No! This is definitely not the focus. The focus is on discovery and 
reuse etc Not on just creating a 'registry'. In that sense I would say 
we are more narrow and long than broad and shallow. In some sense we 
might want to destress the 'comprehensive' (which was always a bit of a 
joke for PERL).

> CKAN or the 'Comprehensive Knowledge Archive Network' strives to meet
> both of these needs by providing a fully open, 'comprehensive'
> registry of knowledge 'packages' that others are free to access,
> distribute, modify and build upon.

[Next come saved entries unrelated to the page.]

# Neural-network predictions for known or invented materials

RuNi2Zn8 (Immm); ML-r²SCAN; root mean square (RMS) electron velocity on the Fermi surface: 5.03 ×10⁵ m/s
MgZr18BiAs13 (P6_3/mmc); ML-r²SCAN; root mean square (RMS) electron velocity on the Fermi surface: 2.89 ×10⁵ m/s
Sr6Ba2Nb (P-31m); ML-r²SCAN; root mean square (RMS) electron velocity on the Fermi surface: 2.39 ×10⁵ m/s
Cr2Si2Mo2Ir3 (P-3m1); ML-r²SCAN; root mean square (RMS) electron velocity on the Fermi surface: 2.96 ×10⁵ m/s
LaAgBiSb (P4/nmm); ML-r²SCAN+rVV10; root mean square (RMS) electron velocity on the Fermi surface: 9.6 ×10⁵ m/s
Zr2Rh3In (C2); ML-r²SCAN; root mean square (RMS) electron velocity on the Fermi surface: 2.89 ×10⁵ m/s
Sc2W3Ge4 (Pnma); ML-r²SCAN; root mean square (RMS) electron velocity on the Fermi surface: 2.45 ×10⁵ m/s
HfTiFe3Ga (R3m); ML-r²SCAN; root mean square (RMS) electron velocity on the Fermi surface: 2.96 ×10⁵ m/s
HfVIn (P4/nmm); ML-r²SCAN; root mean square (RMS) electron velocity on the Fermi surface: 3.05 ×10⁵ m/s
InGe2Te4 (P-42m); ML-r²SCAN+rVV10; root mean square (RMS) electron velocity on the Fermi surface: 4.58 ×10⁵ m/s
FeVWMo2 (P2_1/m); ML-r²SCAN; root mean square (RMS) electron velocity on the Fermi surface: 3.64 ×10⁵ m/s
Cr3Mg3Zn8 (Immm); ML-r²SCAN; root mean square (RMS) electron velocity on the Fermi surface: 4.76 ×10⁵ m/s
Ga6Ir2Pt (C2/m); ML-r²SCAN; root mean square (RMS) electron velocity on the Fermi surface: 6.45 ×10⁵ m/s
Au3GaSe (P-1); ML-r²SCAN; root mean square (RMS) electron velocity on the Fermi surface: 7.25 ×10⁵ m/s
Hf3Zr3NiP2 (Imm2); ML-r²SCAN; root mean square (RMS) electron velocity on the Fermi surface: 3.14 ×10⁵ m/s
CrNi2Pd (Pc); ML-r²SCAN; root mean square (RMS) electron velocity on the Fermi surface: 2.14 ×10⁵ m/s
TaMoIrPd (Pmmm); ML-r²SCAN; root mean square (RMS) electron velocity on the Fermi surface: 6.42 ×10⁵ m/s
Ag3Rh2Ir (P4/mmm); ML-r²SCAN; root mean square (RMS) electron velocity on the Fermi surface: 5.00 ×10⁵ m/s
Ta3V3Au (P-1); ML-r²SCAN; root mean square (RMS) electron velocity on the Fermi surface: 1.88 ×10⁵ m/s
CaRu4Sn3 (P4/mmm); ML-r²SCAN; root mean square (RMS) electron velocity on the Fermi surface: 5.21 ×10⁵ m/s
HfMg16Al19In2 (R-3m); ML-r²SCAN; root mean square (RMS) electron velocity on the Fermi surface: 6.13 ×10⁵ m/s
CaNi2Sb2 (I4/mmm); ML-r²SCAN; root mean square (RMS) electron velocity on the Fermi surface: 6.36 ×10⁵ m/s
BaPd3Sb3 (P6_3/m); ML-r²SCAN+rVV10; root mean square (RMS) electron velocity on the Fermi surface: 4.01 ×10⁵ m/s
Ba6SbS2I3 (C2/m); ML-r²SCAN+rVV10; root mean square (RMS) electron velocity on the Fermi surface: 5.04 ×10⁵ m/s
Sr3In8Sn4Ge5 (R-3m); ML-r²SCAN; root mean square (RMS) electron velocity on the Fermi surface: 5.53 ×10⁵ m/s
TbCaPd (P4/nmm); ML-r²SCAN; root mean square (RMS) electron velocity on the Fermi surface: 3.44 ×10⁵ m/s
Ca3LaPt8 (R3m); ML-r²SCAN; root mean square (RMS) electron velocity on the Fermi surface: 4.06 ×10⁵ m/s
Hf6Sc7Sb12 (P-4m2); ML-r²SCAN; root mean square (RMS) electron velocity on the Fermi surface: 4.45 ×10⁵ m/s
SrCaLa11Pt (P4_2/mcm); ML-r²SCAN; root mean square (RMS) electron velocity on the Fermi surface: 2.46 ×10⁵ m/s
Ti2PtAg (I4/mmm); ML-r²SCAN; root mean square (RMS) electron velocity on the Fermi surface: 4.34 ×10⁵ m/s
Mg12InSn3 (P4/mmm); ML-r²SCAN; root mean square (RMS) electron velocity on the Fermi surface: 9.9 ×10⁵ m/s
YIn3O3 (Cmc21); ML-r²SCAN; root mean square (RMS) electron velocity on the Fermi surface: 7.83 ×10⁵ m/s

| Compound | Symmetry | System | Theory | Remark | Result |
|---|---|---|---|---|---|
| W | Pm-3n | dilute Ag solute | ML-r2SCAN | - | solution energy E_sol (elemental solute reference) 2.36 eV |
| Al3O3(PO4) | R3m | - | ML-r2SCAN | - | bulk elastic modulus 184 GPa |
| GdLuSiO5 | P21/c | - | ML-r2SCAN, averaged at 300 K, over all directions | - | average hole effective mass 4.6 m_e |
| rhombohedral LuZr₆Br₁₈ | #148 | - | ML-r2SCAN+rVV10 | - | predicted band gap 0.31 eV |
| orthorhombic CuInO₂ | #70 | (111) surface plane | ML-r2SCAN | - | VBM depth below vacuum 4.93 eV |
| hexagonal Mg(0001) grown on tetragonal HgCdTe₂(001) [zincblende (100)] | - | - | ML-r2SCAN+rVV10 | this method failed a lab check | ideal work of separation (W_sep) 0.69 J m-2 |
| rhombohedral Ta₆NbCoW | #166 | - | ML-r2SCAN | - | bare plasma frequency ωpl 3.59 eV |
| orthorhombic LaTh₃Cd₃Ir₇ | #44 | - | ML-PBEsol | - | electrical resistivity at 300 K 35.4 μΩ·cm |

crystal & space group & case & functional & remark & result \\
\hline
monoclinic Mg7Ge5B14Pt24 & Pm & - & ML-PBEsol & - & electrical resistivity at 300 K 43.6 micro-ohm cm \\
MgGeAs2 & I-42d & Mg on Ge's site, in the growth that favours it most & ML-r2SCAN with HSE06 band edges & further charges may be stable & formation energy with the Fermi level at midgap 1.28 eV \\
PtS2(0001)/Ag2MoO4(111) heterostructure & - & - & ML-r2SCAN+rVV10 with HSE06 band edges & - & VBM of PtS2 relative to Ag2MoO4 0.06 eV \\
hexagonal YInCO & P6_3mc & C on the O site, in the growth that favours it most & ML-r2SCAN with HSE06 band edges & further charges may be stable & formation energy with the Fermi level at midgap 3.72 eV \\
triclinic Zn3SnS2F6 & P1 & - & ML-r2SCAN & - & hole effective mass 2.96 m_0 \\
Ba2Sc2(B2O5)(BO3)2 & C2/c & interstitial H, in the growth that favours it most & ML-r2SCAN with HSE06 band edges & further charges may be stable & formation energy with the Fermi level at midgap 1.11 eV \\
amorphous GaTbO3 on 4H-SiC & - & - & ML-r2SCAN with hybrid band edges & a learned potential made the glass; this method failed a lab check; 4f levels left out & conduction band discontinuity (GaTbO3 relative to 4H-SiC) -0.27 eV \\
rhombohedral RbFeCl2F & R3m & - & ML-HSE06 & - & estimated band-gap energy 3.89 eV \\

It is named in the manner of
> several free/open source software archives - such as CPAN for Perl,
> CTAN for TeX, and CRAN for R. It is currently in beta release, and

Probably say alpha.

> contains user contributed details of over 100 collections of open
> content and data - including license details, tags, links and
> comments. So far it has been developed through the efforts of
> volunteers, and with the input of specialists - from data experts and
> semantic web developers to researchers and academic publishers. The
> beta version will provide the core for future developments and has
> served as a proof-of-concept model to use to solicit for feedback
> from the wide community of potential users. We require funding to
> develop a more sophisticated domain model based on use cases in
> different fields, and to significantly refine and extend the
> codebase.

> We are particularly enthusiastic to have the Mellon Foundation as a

'are'?

> partner and a benefactor of CKAN because of its history of funding
> innovative discovery and archival tools for information resources -
> such as JSTOR, ARTstor and OCW. We strongly share the Foundation's
> belief in the widespread benefits of open resources. Furthermore, we

I think there is a danger that this is too blandly in agreement. Of 
course we agree with stuff about openness -- that's more than apparent 
from the site and the project.

> are confident that CKAN will be of significant benefit to all of the
> parties mentioned in the programme - from those involved in online
> teaching and learning to those in the cultural and heritage sector,
> from scholarly communities to those involved in the provision of
> library and information resources. It seems likely that the registry

This is important but perhaps we could give one or two specific 
examples. Perhaps give example of how someone looking for an open source 
package goes to freshmeat or goes to CPAN or to PyPI.

> will provide cost savings for organisations that would otherwise
> purchase knowledge packages, and will be of value to commercial
> organisations as well as the general public.

"purchasing knowledge packages."? I think this is perhaps pushing it but 
I'd be open to comments (perhaps I'm getting too english now).

> CKAN will be modular and well documented, so that it can be easily
> modified, built upon and integrated with existing applications and
> institutional resources. We hope it would be able to be used as an

Do we really say this? We could definitely say that it would be designed 
for customization for different areas -- e.g. geodata, chemistry etc.

> integral component for automated knowledge-acquisition - such that
> content and data packages could be located and downloaded as can be
> currently done for software. Another vision would be one in which
> material discovered using CKAN could be dynamically explored and
> manipulated using, e.g., best-of-breed visualisation, text mining and
> statistical applications.
> 
> CKAN, or something like it, will constitute an important part of the
> infrastructure for open knowledge producers and users. We hope it
> will stimulate innovation and growth in the ecology of open content
> and data by facilitating re-use, re-combination and encouraging the
> creation of derivative works.

This is just a bit bland I feel. The creation of 'derivative' works. We 
need to be a bit punchier. We also need a really good ending para.